**Work instruction**
Go through the judgment excerpt on the winding up of PFC and list every numbered section of the Act that it cites, including any subsection number, in order of appearance.
Start of Excerpt provided
After dealing with the submissions of the parties, a final winding up
order was granted on 13 April 2021.
[21]
PFC’s argument in the winding-up application was essentially
that in terms
of s 131(6) of the Act, the business rescue application
in the Pietermaritzburg High Court suspended the liquidation
application,
because business rescue proceedings only begin once the
court makes an order to that effect in terms of s 131(1) of the Act.
Accordingly,
so it was argued, the liquidation application could not
proceed in accordance with s 133 of the Act. But as is shown below,
the
business rescue application was a stratagem: the DRFT trustees
failed to make out a case that it was just and equitable to place
PFC
under supervision; and there was simply no prospect of rescuing PFC,
which had disposed of all its assets. For these reasons,
and in view
of the decision to which I have come, it is not necessary to consider
the proper interpretation of the relevant sections
of the Act or the
submissions of the parties in that regard.
End of Excerpt provided
Start of Dataset excerpts
S26, at +1.6 meV/atom, seen along a (left) and along b (right), with its conventional cell outlined. Polyhedra are drawn round Li.

S27, with 60 atoms in the cell that was calculated:
P1; a 4.625, b 7.306, c 14.471, α 90.0, β 90.0, γ 71.9
Li 0.499 0.001 0.182
Li 0.338 0.332 0.810
Li 0.498 0.001 0.003
Li 0.499 0.001 0.341
Li 0.499 0.000 0.818
Li 0.499 0.000 0.656
Li 0.323 0.335 0.343
Li 0.322 0.343 0.189
Li 0.333 0.334 0.498
Li 0.499 0.000 0.498
Li 0.158 0.684 0.186
Li 0.999 0.000 0.809
Li 0.999 0.000 0.650
Li 0.176 0.667 0.343
Li 0.157 0.665 0.809
Li 0.167 0.667 0.654
Li 0.999 0.001 0.317
Li 0.332 0.333 0.654
Li 0.999 0.000 0.488
Li 0.164 0.668 0.498
Li 0.839 0.318 0.186
Li 0.659 0.668 0.810
Li 0.666 0.667 0.654
Li 0.822 0.334 0.343
Li 0.840 0.335 0.809
Li 0.831 0.333 0.654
End of Dataset excerpts
**Result of the task**
- s 131(6)
- s 131(1)
- s 133